[THE PROBLEM] Determine how many lines of the data include the word "formation", and write only that number.

[Records contained in a dataset]

------------------------------

Q: What does hybrid DFT (HSE06) give for an N vacancy near the interface of pseudomorphic Al0.25Ga0.75N on GaN(0001) (4.1 Å into the Al0.25Ga0.75N from interface 2, the N face, (000-1), of GaN against Al0.25Ga0.75N, at a site bonded to 1 Al + 3 Ga) (remark: one site in one model; a metastable level; this method missed its lab check)?
A: The ε_vert(+2→+1) − E_VBM(GaN) is 1.37 eV, the relaxation energy after the vertical transition from charge +2 to +1 is 1.00 eV and the ΔQ (+2/+1) is 3.7 amu^½ Å.

Task: estimate the a collision-limit estimate on ωB97M-V//PBE0-D3(BJ) result for the gas-phase reaction Mo(CO)5(OH2) → Mo(CO)4(OH2) + CO (remark: not checked against measurements).
Answer: upper limit of log10 k∞ (k∞ in s⁻¹) at 200 °C 2.9, upper limit of log10 k∞ (k∞ in s⁻¹) at 300 °C 5.5 and upper limit of log10 k∞ (k∞ in s⁻¹) at 400 °C 7.2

r2SCAN with spin–orbit coupling gives free carriers (electrons) in BaAg2GeS4 [I-42m, tetragonal] a peak thermoelectric power factor per relaxation time at room temperature of 2.0 ×10¹⁰ W/(m K² s), a peak thermoelectric power factor per relaxation time at 600 K of 6.4 ×10¹⁰ W/(m K² s) and a peak thermoelectric power factor per relaxation time at 900 K of 13 ×10¹⁰ W/(m K² s). r2SCAN and HSE06 gives CuTiF6 [P-1, triclinic] an electronic part of the relative permittivity (εel) of 2.48, a lattice contribution to the static dielectric constant of 5.37, a refractive index (RI) of 1.58, an optical birefringence of 0.036, a normal-incidence reflectance below the band gap of 0.050 and an optical polarizability of 7.99 Å³ per formula unit.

Calculations on a surface O atom (bonded to Si, and to C of the adsorbate; 1.2 Å below the adsorbate-free surface's top heavy atom) beside reacted benzaldehyde (inserted into a surface Si-O bond) on surface of dried amorphous SiO2, with exposed Si atoms under strain and 1.4 free OH per square nanometre (at a coverage of 0.69/nm²) with r2SCAN+rVV10 (remark: one small patch, and a learned potential made the glass; the surface is metastable, as it has a lower form; other products may be lower) yield a length of the O–Si bond of 1.61 Å and an O–C bond length to the adsorbate of 1.44 Å.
DFT results

| Formula | Symmetry | Theory | Remark | Result | measured |
|---|---|---|---|---|---|
| SrMo₂O₄ | P2/c | r2SCAN+U | - | largest atomic moment 1.71 μB; magnetisation 0.00 T | - |
| BaFe(SO₄)₂ | R3̄ | r2SCAN+U | the magnetic order is undecided | largest atomic moment 3.53 μB; magnetisation 0.30 T; lead of parallel spins over the best other order 0.0 meV per magnetic atom | - |
| Mo4Ni5Si3 | P2/m | r2SCAN | - | largest atomic moment 0.11 μB; magnetisation 0.04 T; size of the spin polarisation at Fermi level 3 %; lead of parallel spins over the best other order 0.0 meV per magnetic atom | - |
| NiSnO₂(OH)₂ | Pc | r2SCAN+rVV10 | - | largest atomic moment 1.65 μB; magnetisation 0.00 T; lead of parallel spins over the best other order -5 meV per magnetic atom | - |
| K₂Ti₃F₁₁ | Amm2 | r2SCAN+U | - | largest atomic moment 0.70 μB; magnetisation 0.00 T; lead of parallel spins over the best other order -14.4 meV per magnetic atom | - |
| VCl₂ | Pnnm | r2SCAN+rVV10 | - | largest atomic moment 2.43 μB; magnetisation 0.00 T; lead of parallel spins over the best other order -27 meV per magnetic atom | - |
| LaAc₃Fe₄O₁₂ | Im3̄m | HSE06 | - | largest atomic moment 3.94 μB; magnetisation 0.00 T; lead of parallel spins over the best other order -286 meV per magnetic atom | - |
| Zr₂MnIrSi₂ | Pmc2₁ | r2SCAN | - | largest atomic moment 3.26 μB; magnetisation 0.00 T; size of the spin polarisation at Fermi level 0.0 %; lead of parallel spins over the best other order -12 meV per magnetic atom | - |
| η-Mn₃N₂ | - | r2SCAN+rVV10 | - | largest atomic moment 3.36 μB; magnetisation 0.00 T; size of the spin polarisation at Fermi level 0.0 %; lead of parallel spins over the best other order -258 meV per magnetic atom | ordered moment 3.4 μB (for Mn, 11 K, neutron powder diffraction) |
| GaTaF6 | P-1 | r2SCAN | - | largest atomic moment 0.84 μB; magnetisation 0.22 T; lead of parallel spins over the best other order 1 meV per magnetic atom | - |
| MnPO₄ | C2/c | r2SCAN+U+rVV10 | - | largest atomic moment 3.32 μB; magnetisation 0.72 T; lead of parallel spins over the best other order 5.1 meV per magnetic atom | - |
| CoVO(AsO₄) | C2/c | r2SCAN | - | largest atomic moment 2.52 μB; magnetisation 0.12 T; lead of parallel spins over the best other order -17 meV per magnetic atom | - |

{"formula": "Cu₃NbSe₄ (100) (P-43m) on top of LaSF (001) (P4/nmm)", "xc": "r2SCAN+rVV10 with HSE06 band edges", "valence offset (film less substrate) [eV]": 1.13, "conduction offset (film less substrate) [eV]": 0.93}
{"formula": "MoTe₂ (0001) (P6₃/mmc) on top of WS₂ (0001) (P6₃/mmc)", "xc": "r2SCAN+rVV10 with HSE06 band edges", "valence offset (film less substrate) [eV]": 0.16, "conduction offset (film less substrate) [eV]": -0.13}
{"formula": "GdNbO₄ (110) (C2/c) on top of Nd₂O₂Se (01-11) (P-3m1)", "xc": "r2SCAN+rVV10 with HSE06 band edges", "remark": "4f levels left out", "valence offset (film less substrate) [eV]": -2.18, "conduction offset (film less substrate) [eV]": 0.02}
{"formula": "AgGaS₂ (101) (I-42d) on top of Li₃TaO₄ (001) (C2/c)", "xc": "r2SCAN+rVV10 with HSE06 band edges", "valence offset (film less substrate) [eV]": 2.74, "conduction offset (film less substrate) [eV]": -1.14}
{"formula": "InAs (110) (F-43m) on top of ZnTe (110) (F-43m)", "xc": "r2SCAN+rVV10", "valence offset (film less substrate) [eV]": 0.01}
{"formula": "AlSb (110) (F-43m) on top of PtO₂ (010) (Pnnm)", "xc": "r2SCAN+rVV10 with HSE06 band edges", "valence offset (film less substrate) [eV]": 1.20, "conduction offset (film less substrate) [eV]": 0.64}
{"formula": "Pm-3m RbCaF3(110) on Pnma Sb2S3(100)", "xc": "r2SCAN+rVV10 with HSE06 band edges", "valence offset (film less substrate) [eV]": -3.89, "conduction offset (film less substrate) [eV]": 3.04}
{"formula": "SrIn₂P₂ (0001) (P6₃/mmc) on top of SrMg₂N₂ (0001) (P-3m1)", "xc": "r2SCAN+rVV10 with HSE06 band edges", "valence offset (film less substrate) [eV]": 1.03, "conduction offset (film less substrate) [eV]": -0.91}
{"formula": "SiSe₂ (110) (Ibam) on top of AgAlS₂ (101) (I-42d)", "xc": "r2SCAN+rVV10 with HSE06 band edges", "valence offset (film less substrate) [eV]": -0.33, "conduction offset (film less substrate) [eV]": -0.87}
{"formula": "Cs₂PtCl₆ (100) (Fm-3m) on top of HfO₂ (010) (Pbca)", "xc": "r2SCAN+rVV10 with HSE06 band edges", "valence offset (film less substrate) [eV]": 0.74, "conduction offset (film less substrate) [eV]": -2.12}
{"formula": "AlSb (110) (F-43m) on top of LaOS (201) (Cmce)", "xc": "r2SCAN+rVV10 with HSE06 band edges", "valence offset (film less substrate) [eV]": 1.18, "conduction offset (film less substrate) [eV]": 0.22}
{"formula": "F-43m AlP(100) on I-4 ZnGa2Se4(100)", "xc": "r2SCAN+rVV10 with HSE06 band edges", "valence offset (film less substrate) [eV]": -0.35, "conduction offset (film less substrate) [eV]": -0.51}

{"formula": "Ga4InP2As3", "sg": "R3m", "case": "ε_biax = -2.4% in the (0001) plane", "xc": "r²SCAN", "remark": "without LO-TO splitting", "highest-frequency Γ mode without LO–TO splitting [cm^-1]": 384}
{"formula": "CoPt7Ge2", "sg": "Cm", "xc": "PBEsol", "remark": "without LO-TO splitting", "highest-frequency Γ mode without LO–TO splitting [cm^-1]": 271}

First-principles data

tetragonal calcium tungsten oxide, calculated at 600 K by r2SCAN => median free path (heat carriers) 4.9 nm, median speed (heat carriers) 2.3 km/s, median lifetime (heat carriers) 2.1 ps
HgCdTeSe (R3m), at 300 K by r2SCAN+rVV10 => median free path (heat carriers) 7.9 nm, median speed (heat carriers) 1.3 km/s, median lifetime (heat carriers) 4.8 ps
hexagonal In2CaP2 (P6_3/mmc), calculated at 600 K by r2SCAN => median free path (heat carriers) 34 nm, median speed (heat carriers) 2.6 km/s, median lifetime (heat carriers) 12 ps
trigonal WAlInO6 (P-31c), calculated at 600 K by r2SCAN => median free path (heat carriers) 19 nm, median speed (heat carriers) 3.0 km/s, median lifetime (heat carriers) 5.3 ps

DFT results

- (001)-oriented ordered SrHf0.5Zr0.5O3 surface (space group P21/c, monoclinic), thickness t = 11.7 Å: r2SCAN+rVV10 electron affinity χ 1.91 eV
compound, system, theory, minimum interatomic distance between C of the adsorbed molecule and Ru of the substrate surface [Å], "z(Ru, precursor) − z(top heavy atom, undisturbed layer) [Å]", Q_Bader(adsorbate) [e]
bare Ru(0001) slab, "tricarbonyl(trimethylenemethane)ruthenium adsorbed on a full inhibitor layer of 2,2,6,6-tetramethyl-3,5-heptanedione (enol) (bound by Hthd → C11H19O2* + ½ H2; 1.9 per nm²), less one molecule per cell,, supercell area of 1.57 nm²", r²SCAN+rVV10, 2.40, -0.7, -0.20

[r2SCAN+D3(BJ)] BaAs2H8 (C2/m, monoclinic): average distance from the H site to the atoms in its nearest-neighbour shell = 1.741 Å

Q: What does r²SCAN give for the arsenic dopant replacing silicon at site 1 of atomic plane 4 (coordinated by 4 Si) at the interface between silicon and amorphous Ti₀.₅₀Si₀.₅₀, sample 11?
A: The volume added by the dopant is 2.38 Å³, the energy left once the dopant is taken out is 0.00086 eV and the volume change left once the dopant is taken out, in size is 0.16 Å³.

Task: estimate the PET-MAD (a learned potential) result for a Σ3(111) grain boundary in Cu with S for its tight atom, in a 3-fold cell.
Answer: segregation energy per defect 0.0942 eV, boundary energy 0.112 J/m² and excess volume 0.860 Å

Task: estimate the r2SCAN (VASP, relaxed) result for Se replacing Si at site 4, coordinated by 4 Ti and 2 Ge, in the amorphous layer of an a-Ti₀.₅₀(Si,Ge)0.50/Si₀.₅Ge₀.₅ contact (sample 14).
Answer: segregation energy from the bulk -2.17 eV, shift of the electron barrier 0.0981 eV and volume added by the dopant 5.37 Å³

Task: estimate the LDA (CP2K, on a learned potential's structure) result for Rh Σ11(113) GB + S (interstitial, site 1).
Answer: specific resistance 0.6065 fΩ m²

Task: estimate the HSE06 result for the Zn jump between two O neighbors of Si⁴⁺ in Si(001)/SiO₂ interface model A (site 15, Si-O-Si bond angles of 140° and 139°).
Answer: formation energy relative to the atom in crystalline Si 0.719 eV and migration barrier 1.49 eV

Task: estimate the HSE06 (VASP, on relaxed structures, arrangements: 3) result for the elementary P diffusion step along the O–Si⁴⁺–O linkage around site 5 (θ(Si–O–Si) = 129°, 154°) at the model C Si(110)–SiO₂ interface.
Answer: formation energy relative to the atom in crystalline Si 3.31 eV and energy change in the hop -0.220 eV

Task: estimate the HSE06 + spin-orbit coupling result for P_Si at the a-Ti₀.₆₂(Si,Ge)0.38/Si₀.₅Ge₀.₅ contact (sample 3, plane 5, site 1, neighbours: 1 Ge, 3 Si).
Answer: segregation energy from the bulk -0.838 eV and shift of the electron barrier -0.797 eV

Q: What does OrbMol (a learned potential, on PBE0 structures) give for the insertion of Ga(CH3) into H3Si-PH2?
A: The binding energy of the complex is 8.52 kJ/mol and the reaction energy is -94.44 kJ/mol.

Q: What does BEEF-vdW (Quantum ESPRESSO) give for oxygen on a monolayer of Rh on Pd on Ir(111) at +8% strain?
A: The O adsorption energy at 1/4 ML is -2.51 eV, the O adsorption energy from 1/4 to 1/2 ML is -1.79 eV, the change in work function at 1/4 ML is 0.087 eV and the upright O vibration at 1/4 ML is 314 cm⁻¹.

Task: estimate the PET-MAD (a learned potential, unrelaxed) result for sample 2 of the As-doped a-Ti₀.₅₀Ge₀.₅₀/Ge contact (dopant on Ge site 12 of the film, coordination shell of 7 Ti).
Answer: segregation energy from the bulk -1.25 eV

Task: estimate the HSE06 + spin-orbit coupling result for sample 1 of the contact of amorphous Ti₀.₅₀(Si,Ge)0.50 on Si₀.₅Ge₀.₅ with Ge replaced by Ga at plane 4, site 4 (2 Ge and 2 Si neighbours).
Answer: segregation energy from the bulk -0.564 eV and shift of the electron barrier 0.875 eV

Task: estimate the HSE06 + spin-orbit coupling result for S substituting for Si in atomic layer 2 of the interface between amorphous Ti₀.₅₀Si₀.₅₀ and Si (site 1, coordinated by 1 Ti and 4 Si, sample 11).
Answer: segregation energy from the bulk -1.56 eV and shift of the electron barrier -0.0988 eV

Simulation summary

[BEEF-vdW] CsCl-type CoFe, (110) in-plane biaxial strain of +4.5%: volume = 12 Å³/atom [measured: unstrained CoFe (Pm-3m): volume 11.66 Å³/atom (diffraction)]
[HSE06 hybrid DFT] Cd4 S2 Se1 Te1 (P-4m2): volume = 29 Å³/atom
[TM] Hf5Mo4 (P-3m1): volume = 19 Å³/atom
[PET-OMAD-S (machine-learned potential)] Ba1 Bi1 Hg1 Na1 (F-43m), (111) in-plane biaxial strain of +0.5%: volume = 32 Å³/atom
[DFT (PBEsol)] wurtzstannite Cu2HgGeS4, (010) in-plane biaxial strain of +0.75%: volume = 20 Å³/atom [measured: unstrained Cu2HgGeS4 (I-42m): volume 19.84 Å³/atom (diffraction)]
[r2SCAN-L] AuSi (P63/mmc): volume = 18 Å³/atom
[DFT (PBEsol)] Ba2 Ge1 Si3 (Imm2): volume = 25 Å³/atom
[GFN1-xTB (tight binding)] C1 Ti2 (P-3m1): volume = 13 Å³/atom
[DFT (PBEsol)] NaSc2BiO6 (R3): volume = 13 Å³/atom
[PET-MAD-S 1.6 (machine-learned potential)] Al2 Au1 Ge1 Sr1 (I4mm), pressure: 1.5 GPa: volume = 21 Å³/atom
[r2SCAN-L] Ag8 Hf1 (I4/mmm): volume = 18 Å³/atom
[PET-OMAD-S (machine-learned potential)] IrPt2PdSi4 (Pm), +1% biaxial strain in the (010) plane: volume = 15 Å³/atom
[r2SCAN meta-GGA] Bi1 P2 Y3 (P-3m1): volume = 25 Å³/atom
[r2SCAN meta-GGA] BaSrHg2Sb2 (P-3m1): volume = 32 Å³/atom
[HSE12s] Cd1 Ge4 O2 S12 Sr4 Zn1 (P-4): volume = 24 Å³/atom
[r2SCAN meta-GGA] O6 Pb1 Sr1 Ti2 (P4/mmm), pressure: 4 GPa: volume = 12 Å³/atom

------------------------------

[TASK RESPONSE] 2